Sample data is usually nothing more than data or records generated on the fly by developers in a hurry. However, dummy data can also refer to more carefully designed tests, e.g., to produce a given response or test a particular software feature.
This is not ideal for large scale testing because sample data can lead to unintended impacts and bugs unless it has been thoroughly evaluated and documented.
Rule-based data is similar to sample data, but generated more consistently, usually by an automated system, and on a larger scale. The purpose of rule-based data is to simulate real-world data in a controlled (rule) manner. For example, test data can be generated for fields corresponding to a person’s first and last names, testing what happens for inputs such as:
- Very long or very short strings
- Strings with accented or special characters
- Blank strings
- Strings with numerical values
- Strings with reserved words (e.g., “NULL”)
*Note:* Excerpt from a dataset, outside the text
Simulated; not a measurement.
{"formula": "MgCoCr4O8", "space_group": "F-43m", "property": "electronic permittivity and Born charges", "method": {"name": "HSE06 perturbation theory, with the ions held, on the structure from r²SCAN+U (U = 2.3 eV on Co and 1 eV on Cr), in its magnetic order and averaged over that order's domains", "program": "dft", "known_error": "In our tests of HSE06 on 15 magnetic insulators, beside four in which it gave no value or didn't finish, the electronic permittivity was typically 6% from the measured one, and no crystal's mean error was much over 10%, except in two compounds of Eu, whose values were 20 and 51% too high."}, "notes": ["The indices and the reflectance, at normal incidence, hold well below the gap and above the vibrations, and the polarisability is by Clausius and Mossotti's relation.", "Tensors have x along a and y in the plane of a and b, and a Born tensor is that of the atom at its site's listed position, with a row for each direction of the field. An element's sites are numbered in the structure's order.", "The structure's stability wasn't tested in HSE06.", "The remaining notes are on the crystal's structure and ground state.", "In our tests on oxides, the gap in r²SCAN with a U missed measured ones by 0.5 eV on average, and was about as often too wide as too narrow.", "r²SCAN+U can choose the wrong magnetic order, or give one to a crystal that really has none."], "caution": "The crystal's structure or ground state is in some doubt; see the notes after the results.", "values": {"electronic_permittivity": 4.32, "refractive_index": 2.08, "principal_refractive_indices": [2.078, 2.078, 2.078], "birefringence": 0.0, "reflectance_below_the_gap": 0.123, "electronic_polarisability_Å3_per_formula_unit": 18.2, "electronic_permittivity_tensor": [[4.32, 0, 0], [0, 4.32, 0], [0, 0, 4.32]], "born_charges_e": [{"site": "Mg", "mean": 2.24}, {"site": "Co", "mean": 2.32}, {"site": "Cr", "mean": 3.0, "tensor": [[3.0, 0.6, 0.6], [0.6, 3.0, 0.6], [0.6, 0.6, 3.0]]}, {"site": "O1", "mean": -2.11, "tensor": [[-2.11, -0.03, -0.03], [-0.03, -2.11, -0.03], [-0.03, -0.03, -2.11]]}, {"site": "O2", "mean": -2.03, "tensor": [[-2.03, 0.13, 0.13], [0.13, -2.03, 0.13], [0.13, 0.13, -2.03]]}]}, "structure": {"cell": {"a": 8.347}, "sites": [["Mg", "4a", 0, 0, 0], ["Co", "4c", 0.25, 0.25, 0.25], ["Cr", "16e", 0.6254, 0.6254, 0.6254], ["O", "16e", 0.3866, 0.3866, 0.3866], ["O", "16e", 0.864, 0.864, 0.864]], "relaxed_in": "r²SCAN+U (U = 2.3 eV on Co and 1 eV on Cr)", "starting_structure": "a calculated one, made by putting other elements into a structure from the Materials Project or the Crystallography Open Database and relaxing it with the learned potential PET-OMat"}, "ground_state": {"method": "r²SCAN+U", "program": "dft", "energy_above_hull_meV_per_atom": 1, "magnetic_order": "antiferromagnetic"}, "notes_on_the_results": {"notes": ["The remaining notes are on the crystal's structure and ground state.", "In rougher runs, whose k-points may differ, another magnetic order lies only 0.5 meV per Co or Cr atom above the one that is given, and has a gap in r²SCAN+U that is about 0.3 eV narrower.", "In its magnetic order, a distortion strains the crystal by up to 0.5% and shifts atoms by up to 0.02 Å, which is averaged out in the structure that is given."]}, "run_times": {"this_property": ["HSE06 single point (28 atoms, 15 k-points, spin-polarised): 4.1 min on 16 vCPUs (Intel Xeon).", "HSE06 DFPT permittivity and Born charges with their ground state (28 atoms, 15 k-points, further k-points of its own for the field's response, spin-polarised): 4.6 min on 32 vCPUs (Intel Xeon).", "Together these used 3.6 vCPU-hours."]}}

Rule-based data can be useful throughout the software development process, from coding to testing and quality assurance. In most cases, rule-based data is generated in-house using various rules, scripts, and/or open-source data generation libraries.
The more complex the software and production data, the harder it is to mock data that retains referential integrity across tables.
Real data that has been altered or masked is called “anonymized”. The purpose is to retain the character of the real dataset while allowing you to use it without exposing PII or PHI.
More specifically, anonymization involves replacing real data with altered content via one-to-one data transformation. This new content often preserves the utility of the original data (e.g. real names are replaced with fictitious names), but it can also simply scramble or null out the original data with random characters.
Data anonymization can be performed in-house but it places an immense responsibility on the in-house development team to ensure that it’s done safely. Increasingly, companies are turning to third-party vendors to provide proven software solutions that offer privacy guarantees.